Docker basics: health check and dependency check to support reliability

Learn how to support reliability on our app

If we run our app inside a container and it's suddenly crash, then docker will stop that container and exit it, the container will then get into exited state. This is a very basic health check that we usually do with docker. If the container gets into exited state then we know that there's something wrong with our container.

And if we're running multi-container in a clustered environment, then we can leave it to our orchestration tools to restart a container if it ever goes to the exited state. But it's a very basic and simple health check. What if our container is not exited but always giving us 500 internal server error ? Docker will not change the state to exited and keep it running even though there's sure is something wrong with the app.

Start using HEALTHCHECK inside docker image

For the sake of example, let's create a really simple API server using node js:

const http = require('http');

const messages = ["You are great!", "You can accomplish anything!", "Success is in your future!"]
let counter = 0

const requestListener = function (req, res) {
    res.setHeader("Content-Type", "application/json");
    switch(req.url) {
        case "/":
            counter += 1
            if (counter <= 3) {
                res.writeHead(200);
                const index = Math.floor(Math.random() * messages.length + 1)
                const message = messages[index - 1]
                res.end(JSON.stringify({ message: message, counter: counter }));
            } else {
                res.writeHead(500);
                res.end(JSON.stringify({ error: "Internal Server Error" }));
            }
            break
        case "/health":
            if (counter <= 3) {
                res.writeHead(200);
                res.end(JSON.stringify({ message: "healthy" }));
            } else {
                res.writeHead(500);
                res.end(JSON.stringify({ message: "not healthy" }));
            }
            break
        default:
            res.writeHead(404);
            res.end(JSON.stringify({error:"Resource not found"}));
    }
}

const server = http.createServer(requestListener);
server.listen(8080, () => {
    console.log("server is running on port 8080")
});

It's an API server that'll return us a random quote every time we hit the / endpoint with status code 200. But the thing is, the server will start giving us 500 internal server error after we hit the endpoint three times. In a real-world situation, maybe the server is overload and giving back 503 error, but for the sake of example, we'll keep it simple.

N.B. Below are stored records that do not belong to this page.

Ru -1.349 3.893 6
Ru 1.348 3.893 6
Ru 4.045 3.893 6
Ru 6.742 3.893 6
Ru 9.439 3.893 6
Ru -2.697 6.229 6
Ru 0 6.229 6
Ru 2.697 6.229 6
Ru 5.394 6.229 6
Ru 8.091 6.229 6
Ru -4.046 8.564 6
Ru -1.349 8.564 6
Ru 1.348 8.564 6
Ru 4.045 8.564 6
Ru 6.742 8.564 6
Ru -5.394 10.9 6
Ru -2.697 10.9 6
Ru 0 10.9 6
Ru 2.697 10.9 6
Ru 5.394 10.9 6
Ru 1.348 0.779 8.126
Ru 4.045 0.779 8.126
Ru 6.742 0.779 8.126
Ru 9.439 0.779 8.126
Ru 12.136 0.779 8.126
Ru 0 3.114 8.126
Ru 2.697 3.114 8.126
Ru 5.394 3.114 8.126
Ru 8.091 3.114 8.126
Ru 10.788 3.114 8.126
Ru -1.349 5.45 8.126
Ru 1.348 5.45 8.126
Ru 4.045 5.45 8.126
Ru 6.742 5.45 8.126
Ru 9.439 5.45 8.126
Ru -2.697 7.786 8.126
Ru 0 7.786 8.126
Ru 2.697 7.786 8.126
Ru 5.394 7.786 8.126
Ru 8.091 7.786 8.126
Ru -4.046 10.121 8.126
Ru -1.349 10.121 8.126
Ru 1.348 10.121 8.126
Ru 4.045 10.121 8.126
Ru 6.742 10.121 8.126
Ru 2.677 1.559 10.228
Ru 10.79 1.563 10.248
Ru 1.327 3.899 10.247
Ru 4.044 3.888 10.234
Ru -0.005 6.227 10.248
Ru 5.392 6.227 10.24
Ru -1.345 8.564 10.242
Ru 4.049 8.567 10.24
Ru 8.086 1.549 10.268
Ru 0.007 1.556 10.252
Ru 5.413 1.562 10.26
Ru -1.35 3.899 10.26
Ru 6.734 3.88 10.264
Ru 9.448 3.896 10.253
Ru -2.684 6.224 10.25
Ru 2.685 6.224 10.251
Ru 8.089 6.237 10.257
Ru -4.059 8.56 10.267
Ru 1.342 8.565 10.253
Ru 6.748 8.564 10.256
Ru -5.391 10.899 10.26
Ru -2.691 10.888 10.252
Ru 0.001 10.91 10.261
Ru 2.693 10.895 10.255
Ru 5.393 10.898 10.25
Ru 4.035 0.755 12.249
Ru 1.326 0.795 12.281
Ru 9.49 0.779 12.324
Ru 12.155 0.773 12.265
Ru 0.004 3.1 12.33
Ru 2.718 3.116 12.324
Ru 8.11 3.137 12.29
Ru 10.776 3.116 12.276
Ru 6.742 5.422 12.293
Ru 9.428 5.428 12.278
Ru 1.339 5.472 12.291
Ru 4.025 5.498 12.278
Ru -2.664 7.788 12.28
Ru -0.003 7.772 12.289
Ru 2.709 7.768 12.288
Ru 5.349 7.785 12.282
Ru -4.014 10.107 12.335
Ru -1.343 10.099 12.279
Ru 1.338 10.083 12.336
Ru 4.065 10.098 12.268
Ru 6.724 10.139 12.347
Ru 6.762 0.816 12.41
Ru 5.298 3.135 12.361
Ru 8.058 7.74 12.369
Ru -1.354 5.46 12.466
N 3.9 3.018 14.065
H 4.112 0.876 14.204
C 7.981 7.458 14.545
O 9.678 0.551 14.567
C 6.826 0.956 14.627
H -2.823 4.997 14.632
H 3.818 5.081 14.553
H 6.755 5.676 14.562
H -2.591 7.522 14.619
O -3.973 9.992 14.61
H 11.678 0.875 14.725
H 8.658 3.148 14.677
C -1.837 5.5 14.669
H 5.831 7.15 14.72
H 2.072 8.173 14.726
O 1.358 10.076 14.654
O 6.891 10.144 14.712
C 3.782 1.765 14.788
H 6.128 2.997 14.8
H 8.886 6.883 14.77
H -1.921 10.004 14.752
H 5.938 0.365 14.864
H 0.644 1.214 14.89
O -0.301 3.017 14.885
H 1.563 5.994 14.852
H 4.891 10.446 14.875
C 3.823 4.095 15.041
H 2.759 1.566 15.11
C 6.768 6.677 15.054
Si 8.17 9.158 15.134
Si 1.494 11.66 15.144
C 10.756 1.168 15.239
H 10.664 2.254 15.157
H 3.257 9.395 15.185
C -2.004 6.886 15.31
C 2.21 9.109 15.273
C 6.763 2.31 15.364
H -1.037 7.403 15.364
C -2.794 10.182 15.395
C 5.699 10.058 15.495
C 0.357 1.984 15.616
C 8.083 3.016 15.609
H 2.905 4.006 15.639
Si -0.765 4.405 15.604
H 4.44 1.749 15.665
H 4.683 4.061 15.726
H 5.467 9.025 15.765
H -2.768 11.201 15.781
C 1.428 6.095 15.937
H 7.911 4.016 16.016
H 1.249 2.375 16.114
H 0.944 7.042 16.157
H -2.774 9.486 16.231
H 10.775 0.845 16.284
H 6.286 2.173 16.349
H 8.703 2.461 16.316
H 1.94 8.998 16.329
H -0.314 1.548 16.36
O 0.586 5.035 16.428
H 2.392 6.032 16.44
H 5.803 10.659 16.405
C 6.702 6.448 16.566
H -3.717 6.488 16.582
C -2.696 6.862 16.673
H 5.868 5.788 16.822
O -5.233 9.264 16.791
H -5.305 11.357 16.803
O 1.795 11.588 16.779
H 10.191 4.26 16.924
H 7.621 5.985 16.938
H 6.584 7.389 17.107
H -2.764 7.846 17.141
O -1.271 3.893 17.199
H -2.166 6.21 17.365
H 6.603 0.177 17.507
H 10.581 2.637 17.518
C -5.149 10.501 17.472
H 3.436 2.182 17.565
C 10.842 3.689 17.583
H 0.46 10.185 17.554
C 0.751 11.238 17.668
H 4.38 4.31 17.893
H -0.413 7.456 17.938
H -4.165 10.613 17.94
H 12.165 1.6 18.148
H -5.91 10.534 18.258
H 1.912 1.735 18.355
C 2.799 2.362 18.441
N 2.446 3.774 18.549
H 10.718 4.028 18.612
Hf 0.484 4.373 18.56
C 3.679 4.523 18.71
H 3.512 5.598 18.726
H 1.102 11.387 18.691
C -0.091 6.893 18.8
H 2.109 7.163 18.762
C 12.509 1.545 19.176
C 1.24 6.724 19.229
H 13.04 0.588 19.29
H 3.368 2.035 19.325
N -0.1 2.647 19.506
H 4.191 4.244 19.646
H -2.005 6.093 19.608
C -0.929 6.164 19.672
H 11.626 1.498 19.832
C 1.231 5.899 20.382
C -0.113 5.557 20.658
H 1.035 1.412 20.789
C 0.519 2.383 20.797
H 2.097 5.587 20.944
H 1.262 3.14 21.05
H -0.459 4.936 21.47
H -0.226 2.348 21.606

A slab (C18H45O9Ru100Si3), relaxed in r2SCAN+rVV10 with the first 50 atoms held:
175
Lattice="13.485 0 0 -6.7425 11.6784 0 0 0 27.5" pbc="T T F"
Ru 0 1.557 6
Ru 2.697 1.557 6
Ru 5.394 1.557 6
Ru 8.091 1.557 6
Ru 10.788 1.557 6
Ru -1.349 3.893 6
Ru 1.348 3.893 6
Ru 4.045 3.893 6
Ru 6.742 3.893 6
Ru 9.439 3.893 6
Ru -2.697 6.229 6
Ru 0 6.229 6
Ru 2.697 6.229 6
Ru 5.394 6.229 6
Ru 8.091 6.229 6
Ru -4.046 8.564 6
Ru -1.349 8.564 6
Ru 1.348 8.564 6
Ru 4.045 8.564 6
Ru 6.742 8.564 6
Ru -5.394 10.9 6
Ru -2.697 10.9 6
Ru 0 10.9 6
Ru 2.697 10.9 6
Ru 5.394 10.9 6
Ru 1.348 0.779 8.126
Ru 4.045 0.779 8.126
Ru 6.742 0.779 8.126
Ru 9.439 0.779 8.126
Ru 12.136 0.779 8.126
Ru 0 3.114 8.126
Ru 2.697 3.114 8.126
Ru 5.394 3.114 8.126
Ru 8.091 3.114 8.126
Ru 10.788 3.114 8.126
Ru -1.349 5.45 8.126
Ru 1.348 5.45 8.126
Ru 4.045 5.45 8.126
Ru 6.742 5.45 8.126
Ru 9.439 5.45 8.126
Ru -2.697 7.786 8.126
Ru 0 7.786 8.126
Ru 2.697 7.786 8.126
Ru 5.394 7.786 8.126
Ru 8.091 7.786 8.126
Ru -4.046 10.121 8.126
Ru -1.349 10.121 8.126
Ru 1.348 10.121 8.126
Ru 4.045 10.121 8.126
Ru 6.742 10.121 8.126
Ru 2.69 1.555 10.245
Ru 5.396 1.555 10.249
Ru -2.687 6.225 10.249
Ru -0.003 6.225 10.242
Ru 5.388 6.229 10.239
Ru -1.348 8.569 10.24
Ru 4.044 8.565 10.249
Ru -2.695 10.904 10.248
Ru 0.001 1.557 10.254
Ru 8.088 1.555 10.256
Ru 10.789 1.558 10.254
Ru -1.345 3.896 10.256
Ru 1.344 3.895 10.252
Ru 4.044 3.894 10.257
Ru 6.739 3.892 10.258
Ru 9.443 3.895 10.254
Ru 2.695 6.227 10.255
Ru 8.089 6.238 10.259
Ru -4.056 8.565 10.267
Ru 1.346 8.562 10.258
Ru 6.748 8.564 10.259
Ru -5.396 10.899 10.266
Ru 0.002 10.906 10.251
Ru 2.69 10.896 10.262
Ru 5.389 10.904 10.252
Ru 1.358 0.796 12.288
Ru 4.014 0.802 12.279
Ru 9.467 0.786 12.338
Ru 12.137 0.777 12.27
Ru 2.713 3.112 12.289
Ru 5.36 3.125 12.31
Ru 8.113 3.142 12.285
Ru 10.772 3.111 12.278
Ru 6.728 5.426 12.299
Ru 9.429 5.432 12.286
Ru 1.372 5.467 12.297
Ru 4.026 5.452 12.298
Ru -2.674 7.796 12.287
Ru 0.002 7.778 12.28
Ru 2.713 7.768 12.293
Ru 5.345 7.779 12.287
Ru -4.023 10.135 12.34
Ru -1.352 10.11 12.268
Ru 1.335 10.086 12.34
Ru 4.052 10.106 12.277
Ru 6.704 10.138 12.343
Ru 6.718 0.814 12.353
Ru 0.006 3.111 12.35
Ru -1.376 5.461 12.382
Ru 8.065 7.748 12.363
H -2.423 7.652 14.434
C 6.526 0.906 14.521
H 5.543 2.872 14.478
C -1.791 5.563 14.53
H 6.68 5.75 14.497
C 7.952 7.512 14.538
O 9.473 0.666 14.584
O -0.064 3.158 14.612
H -2.829 5.192 14.65
O -4.095 10.024 14.571
O 6.756 10.146 14.638
O 1.221 10.153 14.598
H 5.707 0.2 14.677
H 8.033 3.29 14.747
H 5.792 7.256 14.654
H 4.745 10.519 14.746
H 1.644 5.95 14.753
H 8.852 6.96 14.843
H 0.374 1.172 14.941
H -0.737 7.427 14.861
H 1.448 8.154 14.92
H 11.39 1.28 14.961
C 6.713 6.749 14.998
C -1.737 7.007 15.041
H -2.095 10.156 14.987
Si 8.017 0.064 15.108
H 1.748 2.284 15.111
H 10.162 2.548 15.096
Si 8.054 9.216 15.137
C 6.173 2.249 15.161
H -3.034 11.66 15.221
C 10.38 1.5 15.313
C 0.682 2.153 15.32
H 2.901 9.107 15.259
C 1.812 9.086 15.353
C 5.557 10.23 15.421
C -3.04 10.574 15.353
Si -0.743 4.408 15.501
C 7.363 3.081 15.599
H 2.352 4.547 15.566
C 1.748 5.446 15.728
H 5.318 9.269 15.882
H 5.506 2.091 16.023
H 7.05 4.044 15.998
H 5.673 10.995 16.192
O 0.491 5.135 16.302
H 10.29 1.302 16.381
H 0.484 2.224 16.392
H 7.949 2.568 16.369
H 2.284 6.119 16.403
H 1.52 9.163 16.402
H -3.171 10.314 16.404
C 6.604 6.503 16.504
C -2.12 7.23 16.505
O 8.246 0.001 16.742
O -1.562 3.568 16.653
H 5.753 5.856 16.734
H -3.145 6.909 16.704
H -2.045 8.287 16.771
O -5.388 9.345 16.777
H 10.077 4.5 16.886
H 7.513 6.03 16.886
H -5.46 11.439 16.875
H 6.483 7.442 17.048
H -1.447 6.676 17.164
H 6.406 0.581 17.527
C 10.861 4.007 17.472
H -0.07 10.504 17.451
C -5.477 10.552 17.518
C 0.416 11.471 17.629
H 10.427 3.134 17.964
H 7.082 10.56 18.097
H -2.273 4.701 18.241
H -4.636 10.612 18.213
H 0.801 11.482 18.649

A slab (C23H53HfN3O6Ru100Si2), relaxed in r2SCAN+rVV10 with the first 50 atoms held:
188
Lattice="13.485 0 0 -6.7425 11.6784 0 0 0 27.5" pbc="T T F"
Ru 0 1.557 6
Ru 2.697 1.557 6
Ru 5.394 1.557 6
Ru 8.091 1.557 6
Ru 10.788 1.557 6
Ru -1.349 3.893 6
Ru 1.348 3.893 6
Ru 4.045 3.893 6
Ru 6.742 3.893 6
Ru 9.439 3.893 6
Ru -2.697 6.229 6
Ru 0 6.229 6
Ru 2.697 6.229 6
Ru 5.394 6.229 6
Ru 8.091 6.229 6
Ru -4.046 8.564 6
Ru -1.349 8.564 6
Ru 1.348 8.564 6
Ru 4.045 8.564 6
Ru 6.742 8.564 6
Ru -5.394 10.9 6
Ru -2.697 10.9 6
Ru 0 10.9 6
Ru 2.697 10.9 6
Ru 5.394 10.9 6
Ru 1.348 0.779 8.126
Ru 4.045 0.779 8.126
Ru 6.742 0.779 8.126
Ru 9.439 0.779 8.126
Ru 12.136 0.779 8.126
Ru 0 3.114 8.126
Ru 2.697 3.114 8.126
Ru 5.394 3.114 8.126
Ru 8.091 3.114 8.126
Ru 10.788 3.114 8.126
Ru -1.349 5.45 8.126
Ru 1.348 5.45 8.126
Ru 4.045 5.45 8.126
Ru 6.742 5.45 8.126
Ru 9.439 5.45 8.126
Ru -2.697 7.786 8.126
Ru 0 7.786 8.126
Ru 2.697 7.786 8.126
Ru 5.394 7.786 8.126
Ru 8.091 7.786 8.126
Ru -4.046 10.121 8.126
Ru -1.349 10.121 8.126
Ru 1.348 10.121 8.126
Ru 4.045 10.121 8.126
Ru 6.742 10.121 8.126
Ru -0.009 1.546 10.247
Ru 5.404 1.556 10.247
Ru 8.092 1.557 10.24
Ru 4.038 3.89 10.25
Ru 9.44 3.892 10.25
Ru -2.696 6.223 10.238
Ru 5.392 6.226 10.242
Ru 4.045 8.563 10.235
Ru 6.75 8.566 10.242
Ru -5.399 10.892 10.244
Ru 5.391 10.906 10.239
Ru 2.688 1.561 10.257
Ru 10.783 1.554 10.265
Ru -1.348 3.893 10.252
Ru 1.344 3.895 10.264
Ru 6.744 3.887 10.257
Ru -0.002 6.224 10.257
Ru 2.695 6.223 10.251
Ru 8.093 6.232 10.251
Ru -4.054 8.561 10.252
Ru -1.346 8.571 10.261
Ru 1.341 8.556 10.251
Ru -2.706 10.895 10.259
Ru 0.004 10.912 10.256
Ru 2.689 10.907 10.273
Ru 1.35 0.777 12.285
Ru 3.999 0.808 12.297
Ru 12.121 0.78 12.285
Ru -0.008 3.079 12.332
Ru 2.723 3.107 12.284
Ru 5.384 3.141 12.295
Ru 8.086 3.139 12.294
Ru 10.763 3.106 12.28
Ru 4.055 5.428 12.29
Ru 6.755 5.393 12.292
Ru 9.429 5.421 12.289
Ru -2.697 7.787 12.294
Ru 0.006 7.784 12.274
Ru 2.705 7.763 12.268
Ru 5.371 7.777 12.315
Ru -4.031 10.138 12.285
Ru -1.34 10.138 12.321
Ru 1.381 10.06 12.32
Ru 4.052 10.145 12.269
Ru 6.689 0.771 12.355
Ru 9.44 0.795 12.357
Ru -1.38 5.464 12.354
Ru 1.376 5.463 12.353
Ru 8.101 7.772 12.426
Ru 6.73 10.144 12.434
C 6.099 0.06 14.313
H -1.009 10.656 14.294
C 7.15 7.455 14.41
H -2.45 7.573 14.374
C 5.784 8.056 14.423
C 5.979 9.539 14.429
H 4.139 1.018 14.539
C -1.575 5.58 14.521
C 8.148 8.528 14.488
C 7.419 9.83 14.48
O -0.075 3.116 14.596
O 1.403 9.929 14.552
O 9.099 0.722 14.694
O 1.289 5.462 14.701
H 1.398 1.685 14.831
H 5.858 2.846 14.814
H -2.479 4.996 14.751
H 7.337 6.447 14.762
H 2.207 8.068 14.776
H 5.222 10.221 14.802
H 3.28 5.851 14.946
H -0.792 7.565 14.934
H -4.357 8.41 14.934
H -5.643 10.736 14.895
C -1.736 7.008 15.031
H 4.95 7.595 14.954
Si 1.022 11.473 15.045
C 5.068 0.847 15.131
Si -0.121 4.697 15.137
H 10.589 2.026 15.191
H 8.956 2.722 15.249
H -0.253 1.192 15.287
C 0.472 2.011 15.323
H 2.822 4.186 15.322
C 2.256 9.044 15.275
H 3.287 9.403 15.278
C 2.511 5.231 15.418
C 9.553 1.832 15.48
C 5.554 2.192 15.644
H 4.732 0.236 15.98
H -3.869 10.202 16.046
H 4.769 2.707 16.206
H 5.618 5.789 16.179
H 6.421 2.076 16.305
H 1.896 8.95 16.302
H 0.684 2.301 16.353
H 9.484 1.585 16.541
H 2.378 5.5 16.468
H -3.239 6.618 16.547
C -2.285 7.146 16.45
Hf 6.773 8.616 16.624
H 7.003 4.813 16.673
H -2.459 8.196 16.705
O 1.069 11.481 16.693
O 0.024 4.579 16.782
H -0.47 10.071 16.882
H 5.444 11.256 16.923
C 6.292 5.581 17.015
C -4.134 10.488 17.066
H -4.279 11.581 17.077
H -1.588 6.732 17.183
H 3.726 10.873 17.156
H -2.003 4.412 17.257
H -1.036 2.948 17.53
N 6.972 6.778 17.475
N -5.309 9.79 17.543
C 4.74 10.69 17.544
C 0.118 10.781 17.478
C -1.023 4.043 17.577
N 5.082 9.28 17.561
H -3.261 10.279 17.703
H 5.689 5.13 17.819
H -0.569 11.488 17.951
Relaxed surfaces of N3Be3Al (R3m)

Miller indices refer to the conventional cell with roughly a = 2.9 Å, c = 22.2 Å. A slab's termination, or an adsorbate's site, needn't be the most stable one. Unless it was free, the lattice is the bulk crystal's, which may come from another functional.

A (10-11) slab (5 Al, 15 Be and 15 N atoms), relaxed in r2SCAN with the first 11 atoms held:
35
Lattice="2.9495 0 0 -1.4747 7.3555 0 0 0 25.5869" pbc="T T F"
N 0 2.796 10.824
Be 0 1.15 11.015
Be 0 7.118 12.034
N 0 5.506 12.222
Be 0 2.773 12.541
N 0 0.715 12.781
Al 1.475 4.977 13.141
N 1.475 3.092 13.361
Be 1.475 1.446 13.553
Be 0 0.058 14.572
N 1.475 5.802 14.759
N 0 5.052 7.04
Be 0 6.561 7.294
Be 0 1.909 7.815
Al 1.475 4.413 7.785
N 0 0.171 7.965
N 1.475 2.469 8.269
Be 1.475 0.796 8.728
N 1.475 5.08 9.625
Be 1.475 6.728 9.559
Be 1.475 2.773 9.961
N 1.475 0.312 10.372
Al 0 4.702 10.573
Be 1.475 3.127 15.031
N 1.475 0.964 15.323
Al 0 5.28 15.675
N 0 3.408 15.85
Be 0 1.739 16.013
Be 1.475 0.37 17.073
N 0 6.097 17.443
Be 0 3.247 17.567
N 0 1.346 17.726
Al 1.475 5.331 18.143
Be 1.475 2.002 18.382
N 1.475 3.583 18.372

A (11-20) slab (7 Al, 21 Be and 21 N atoms), relaxed in r2SCAN:
49
Lattice="5.1087 0 0 1.7029 7.3061 0 0 0 22.7685" pbc="T T F"
N 5.201 5.002 6.724
Be 5.797 6.413 6.872
N 1.668 2.298 7.004
Al 1.601 4.077 6.966
N 5.157 0.213 7.236
Be 1.661 0.714 7.223
Be 5.197 1.914 7.251
Al 4.282 4.399 8.237
N 2.538 4.943 8.296
N 4.221 2.464 8.438
Be 2.544 2.17 8.499
Be 2.527 6.598 8.514
N 2.501 0.192 8.589
Be 4.184 0.729 8.58
N 5.062 4.961 9.839
Be 5.071 2.353 9.927
N 1.66 2.486 9.934
Al 1.691 4.375 9.865
Be 4.982 6.599 9.938
N 5.067 0.117 9.982
Be 1.637 0.809 9.994
N 2.514 0.132 11.384
Be 4.217 0.795 11.384
Be 2.523 2.333 11.384
N 4.214 2.484 11.384
Al 4.237 4.387 11.384
N 2.513 4.978 11.384
Be 2.416 6.608 11.384
N 5.067 0.117 12.787
Be 1.637 0.809 12.775
Be 5.071 2.353 12.842
N 1.66 2.486 12.834
Be 4.982 6.599 12.831
Al 1.691 4.375 12.904
N 5.062 4.961 12.929
N 2.501 0.192 14.179
Be 4.184 0.729 14.188
Be 2.544 2.17 14.269
N 4.221 2.464 14.33
Be 2.527 6.598 14.254
Al 4.282 4.399 14.532
N 2.538 4.943 14.473
N 5.157 0.213 15.532
Be 1.661 0.714 15.546
Be 5.197 1.914 15.517
N 1.668 2.298 15.765
Al 1.601 4.077 15.802
Be 5.797 6.413 15.897
N 5.201 5.002 16.045

A (01-12) slab (10 Al, 30 Be and 30 N atoms), relaxed in r2SCAN with the first 24 atoms held:
70
Lattice="5.899 0 0 0 7.5019 0 0 0 26.3583" pbc="T T F"
Be 1.475 5.819 10.911
Be 4.424 5.819 10.911
Al 0 3.431 11.228
Al 2.949 3.431 11.228
N 0 6.463 11.935
N 2.949 6.463 11.935
Be 0 0.979 12.406
Be 2.949 0.979 12.406
Be 1.475 6.89 12.909
Be 4.424 6.89 12.909
N 0 3.659 13.03
N 2.949 3.659 13.03
N 1.475 1.002 13.285
N 4.424 1.002 13.285
Be 0 5.24 13.399
Be 2.949 5.24 13.399
Al 1.475 2.851 13.716
Al 4.424 2.851 13.716
N 1.475 5.884 14.423
N 4.424 5.884 14.423
Be 1.475 0.399 14.893
Be 4.424 0.399 14.893
Be 0 6.31 15.397
Be 2.949 6.31 15.397
N 0 0.183 7.243
Be 0 6.132 7.228
Be 0 1.818 7.563
N 0 4.687 7.657
Be 2.949 2.658 7.888
N 2.949 4.554 8.022
Be 1.255 0.386 8.241
Be 4.644 0.386 8.241
N 1.485 2.086 8.321
N 4.414 2.087 8.321
Al 1.342 4.065 8.626
Al 4.557 4.065 8.625
Be 2.95 6.001 8.82
N 1.605 6.964 9.564
N 4.293 6.963 9.564
Be 1.498 1.635 9.995
Be 4.401 1.637 9.995
Be 5.898 7.37 10.36
N 1.456 4.218 10.492
N 4.443 4.218 10.492
Be 2.95 7.481 10.46
N 0 1.554 10.789
N 2.949 1.612 10.841
N 1.475 3.043 15.532
N 4.424 3.104 15.574
N 2.97 0.426 15.791
N 5.879 0.426 15.792
Be 1.475 4.657 15.839
Be 4.425 4.737 15.957
Al 2.951 2.258 16.212
Al 5.897 2.258 16.212
N 0.089 5.291 16.821
N 2.861 5.291 16.82
Be 3.032 7.214 17.39
Be 5.817 7.214 17.39
Be 1.475 5.852 17.566
N 0.039 2.556 18.11
N 2.91 2.556 18.11
Be 3.279 4.21 18.16
Be 5.57 4.21 18.16
N 1.475 7.305 18.185
N 4.424 7.482 18.372
Al 1.475 1.551 18.493
Al 4.424 1.757 18.651
Be 4.424 6.115 19.09
N 4.424 4.614 19.174

A (11-26) slab (8 Al, 24 Be and 24 N atoms), relaxed in r2SCAN with the first 22 atoms held:
56
Lattice="5.1087 0 0 1.7029 7.879 0 0 0 25.6675" pbc="T T F"
N 4.257 4.13 10.824
Al 1.703 0.69 11.026
Be 5.96 4.72 11.063
N 5.109 1.276 11.262
Be 4.257 6.051 11.6
N 5.96 6.257 11.683
Be 5.109 2.781 11.87
N 1.703 3.578 12.192
Al 4.257 0.138 12.394
Be 3.406 4.168 12.43
N 2.554 0.724 12.63
Be 1.703 5.499 12.967
N 3.406 5.705 13.051
Be 2.554 2.228 13.237
N 4.257 3.026 13.559
Be 0.851 3.616 13.798
Al 3.406 7.465 13.761
N 5.109 0.172 13.998
Be 4.257 4.947 14.335
N 5.96 5.153 14.418
Be 5.109 1.676 14.605
N 1.703 2.474 14.927
Be 3.838 6.317 7.302
N 3.451 7.807 7.572
Be 0.158 0.278 7.898
Al 1.835 1.676 8.199
N 5.196 2.112 8.21
N 4.466 5.2 8.156
Be 5.941 5.749 8.644
Be 5.222 3.782 8.789
Be 4.342 7.204 9.025
N 6.018 7.382 8.957
N 1.696 4.65 9.511
Be 3.439 5.164 9.626
Al 4.308 1.361 9.67
N 2.581 1.862 9.804
Be 1.77 6.601 10.324
N 3.429 6.81 10.32
Be 2.532 3.398 10.525
Be 3.331 2.946 15.114
Al 5.927 6.907 15.163
N 4.194 7.43 15.416
Be 1.692 4.183 15.697
N 3.415 4.516 15.812
Be 2.526 1.16 16.076
N 4.196 1.903 16.155
Be 4.495 3.524 16.647
Al 3.338 6.239 16.599
N 1.638 6.968 16.834
Be 5.19 0.782 16.945
N 5.93 4.102 17.25
N 1.561 1.245 17.629
Be 1.344 2.738 17.676
Al 5.737 5.817 17.814
N 4.141 6.399 18.302
Be 3.778 7.871 18.351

Now, let's create the Dockerfile for this API server:

FROM node:14-alpine
WORKDIR /app
EXPOSE 8080
COPY . .
RUN npm install
CMD ["node", "server.js"]

And run the command docker build -t quote-api . to build the image and run docker run -d -p 8080:8080 quote-api to run the image that we've just built on port 8080. Now, we can access our API through localhost:8080 on our browser.

Please access localhost:8080 in the browser and refresh it 3 times. We can see that from the third time onwards our service will return internal server error response. It's a bug which I deliberately create.

But if we check our docker container, its status is still up and running. The app is still running as far as docker concerned even though it's behaving incorrectly because the docker runtime has no knowledge of what is happening inside the container process.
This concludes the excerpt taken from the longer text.